Honour killings, however, are unique, based on codes of morality reinforced by fundamentalist religious dictates and reflecting the culture’s values aimed at regulating female behaviour –values that the family, including the victim’s family, is expected to enforce and uphold. Honour killings are a family collaboration; fathers give the verdict, mothers support the decision, remain silent or simply cannot control the course of events, and brothers often commit the crime. An honour killing culture has been described as one in which a man who refrains from ‘washing shame with blood’ is a ‘coward who is not worthy of living…as less than a man’.
The long and sordid history of oppressing women in the name of religion includes Islam, but is not limited to Islam. Through the centuries, so-called honour killings have become deeply rooted in cultural and social norms, and not just in Islamic communities but around the world. Recently, however, the honour murder phenomenon has become a social plague in many Muslim societies. Despite its clear pre-Islamic pagan origins, contemporary Islamic authorities usually refrain from unequivocally condemning it.

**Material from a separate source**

Computed values

formula; space group; case; theory; lattice constant a [Å]; lattice constant c [Å]; density [g/cm³]; mean distance to the nearest neighbour [Å]; shortest distance from Cu to its first shell of neighbours [Å]; longest distance from Cu to its first shell of neighbours [Å]; experimental value
delafossite CuGaO₂; R3̄m; +1.6% uniaxial strain along [0001]; r²SCAN; 2.953; 17.42; 6.259; 1.904; 1.875; 1.875; "unstrained CuGaO2 (R-3m): density 6.034 g/cm³ (X-ray); unstrained CuGaO2 (delafossite, R-3m): a = 2.977, c = 17.171 Å"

Some important Islamic scholars in Jordan have gone even further by declaring honour-crimes an Islamic imperative that derives from the ‘values of virility advocated by Islam’.
The main accusations directed at honour killings victims are: 1. Being ‘too western’ and/or resisting or disobeying cultural and religious expectations. 2. Committing an alleged ‘sexual impropriety’; this refers to victims who had been raped, were allegedly having extra-marital affairs, or who were viewed as ‘promiscuous’ (even where this might not refer to actual sexual promiscuity or even sexual activity). It is the mindset that women have no right to decide on their lives and that once a decision is made for women, the family takes any challenge to that decision as a challenge to cultural and family values. The ‘enabling culture’ that allows honour killings to continue includes the incomprehensible silence of others — family, friends and even neighbours — who choose to turn a blind eye in such cases.

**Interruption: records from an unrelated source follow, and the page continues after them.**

formula  symmetry  functional  computed direct gap E_g^dir [eV]  volumetric mass density [g/cm³]  formation energy with respect to competing phases [meV per atom]  experiment
InSbO4 (indium antimonate)  Cmmm  HSE06  2.60  6.79  22  InSbO4 (tetragonal, P42/mnm): density = 6.89 g/cm³ (calculated from lattice parameters)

Simulation summary

## O₆PbRuSc₂ (space group R3), ε_biax = +2% in the (0001) plane, all other strains zero
LDA results
magnetic moment per atom: 0.20 μ_B/atom

## SrMoF6 (space group C2/m), +1.5% biaxial strain in the (100) plane
LDA results
magnetic moment per atom: 0.25 μ_B/atom

## LiLu₂O₆Ru (space group P2₁/c), under uniaxial strain of -0.8% in the [010] direction
PBEsol results
magnetic moment per atom: 0.30 μ_B/atom

## As₂VZr (space group P6₃mc), at the lattice parameters of ZrTiAs₂
PBEsol+SOC results
magnetic moment per atom: 0.35 μ_B/atom

## AsIr₂O₈P (space group Imm2)
r2SCAN+rVV10 results
magnetic moment per atom: 0.00 μ_B/atom

## MoRuIrO6 (space group P3m1), +0.5% biaxial strain in the (0001) plane
r2SCAN results
magnetic moment per atom: 0.21 μ_B/atom

## Co₂Ni₂PdPt (space group Imm2)
r2SCAN results
magnetic moment per atom: 0.99 μ_B/atom

## CrLiSe₂ (space group R3m)
HSE06 results
magnetic moment per atom: 0.75 μ_B/atom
Calculated properties

When orthorhombic AlRhZrO5 (#55) is calculated with DFT (r2SCAN), the mean atomic volume is 10.3 A^3/atom.

We ran r²SCAN+rVV10 on Cu4In3Al3Te11 (C2221) (no spin) and found that its mean atomic volume is 29.5 A^3/atom.

When cubic Mn2CoPd (#225) is calculated with DFT (r2SCAN), the mean atomic volume is 13.5 A^3/atom.

We ran DFT (r2SCAN) on orthorhombic MnAl2Sn (#59) and found that its mean atomic volume is 17.3 A^3/atom.

We ran DFT (r2SCAN) on monoclinic CuTi2S4 (#6) and found that its mean atomic volume is 18.1 A^3/atom. As measured, CuTi2S4 (Fd-3m) has a volume of 17.89 Å³/atom (293 K, diffraction).

We ran DFT (r2SCAN) on hexagonal Ba2NiZn2P3 (#194) and found that its mean atomic volume is 22.1 A^3/atom.

We ran r²SCAN+rVV10 on rhombohedral Ca2SCl2 (#166) and found that its mean atomic volume is 25.6 A^3/atom.

When RuVO5 (P4/n) is calculated with r²SCAN+rVV10, the mean atomic volume is 11.6 A^3/atom.

We ran DFT (r2SCAN) on monoclinic LiAg2F6 (#15) and found that its mean atomic volume is 12.8 A^3/atom.

We ran DFT (r2SCAN) on hexagonal ScGe3N5 (#194) and found that its mean atomic volume is 10.3 A^3/atom.

When cubic FeSi3 (#221) is calculated with DFT (r2SCAN), the mean atomic volume is 13.2 A^3/atom.

We ran r²SCAN+rVV10 on trigonal Co3TiS5 (#164) and found that its mean atomic volume is 15.0 A^3/atom.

A landmark judgment by the Indian Supreme Court in an honour killing case called such killings a slur on the nation and a barbaric, feudal practice that ought to be stamped out. The apex court directed courts to view such cases as a ‘rarest of rare’ category for awarding the death penalty to the convicts: “This is necessary as a deterrent for such outrageous, uncivilised behaviour. All persons who are planning to perpetrate ‘honour’ killings should know that the gallows await them,” the court judgment said. The deterrent effect of the death penalty should reduce the incidence of honour killings worldwide, as perpetrators would think twice before they plan and carry out these horrific murders.

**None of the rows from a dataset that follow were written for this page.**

Simulation summary

At the MS-B86bl level, the point defect V(Sr)[0] in SrFe₂PAs in No. 107 (cell size N_atoms = 25) shows a density of states within about 0.4 eV of the Fermi level of 0.750 states/eV per atom.
According to r2SCAN+rVV10, Ta₂MoCo₉ in No. 164 has a density of states within about 0.4 eV of the Fermi level of 0.780 states/eV per atom.
According to r²SCAN, ordered Sr₀.₂₅Ca₀.₇₅Ag in No. 123 has a density of states within about 0.4 eV of the Fermi level of 0.654 states/eV per atom.
According to SOGGA11, Pd₆NiCu in No. 123 has a density of states within about 0.4 eV of the Fermi level of 1.454 states/eV per atom, a spin polarisation near the Fermi level of -23.41 % and a largest spin moment on one atom of 0.776 μB.
At the HSE level, the point defect Pb(In) in Y₄InSnC₂ in No. 187 (site fraction 1/4) shows a density of states within about 0.4 eV of the Fermi level of 0.268 states/eV per atom.
At the GGA-PBEsol level, Zr₃In₂Ga in No. 123 shows a density of states within about 0.4 eV of the Fermi level of 0.680 states/eV per atom, a shear modulus (Hill average) of 51.34 GPa, a Young's modulus (Hill average) of 132.9 GPa, an elastic constant C11 of 167.7 GPa, an elastic constant C12 of 70.51 GPa and an elastic constant C13 of 83.59 GPa.
At the GGA-PBEsol level, the point defect V(In)[0] in Rh₂NiInC in No. 123 (cell size N_atoms = 30) shows a density of states within about 0.4 eV of the Fermi level of 0.488 states/eV per atom.
According to AM05, the point defect Sn(In) in silver indium selenide in No. 166 (site fraction 1/7) has a density of states within about 0.4 eV of the Fermi level of 0.304 states/eV per atom.
According to HSE06+D3(BJ), YSb4Te7 in P-3m1 has a density of states within about 0.4 eV of the Fermi level of 0.367 states/eV per atom.
According to r²SCAN, the point defect Pb(Hf) in HfNi₂Si₂ in No. 139 (site fraction 1/5) has a density of states within about 0.4 eV of the Fermi level of 0.500 states/eV per atom.
At the MS1 level, Co₂AuSe₄ in No. 141 shows a density of states within about 0.4 eV of the Fermi level of 0.353 states/eV per atom.
According to HSE, Zr substituting for Sc in Sc4TiN4 in I4/m (1 in 16) has a density of states within about 0.4 eV of the Fermi level of 0.363 states/eV per atom.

This is not to doubt or underestimate the deeply ingrained, sinister socio-psychological forces at work here, which only education can empower people to question, undermine and eventually eliminate a cultural mindset within which honour killings crimes are committed, a mindset itself born from ignorance and the very result of a lack of education in the first place. The government should do more to ensure that women subjected to violence, harassment and discrimination have effective access to justice. Law enforcement and religious authorities must all be included in education, prevention, and prosecution efforts in the matter of honour killings.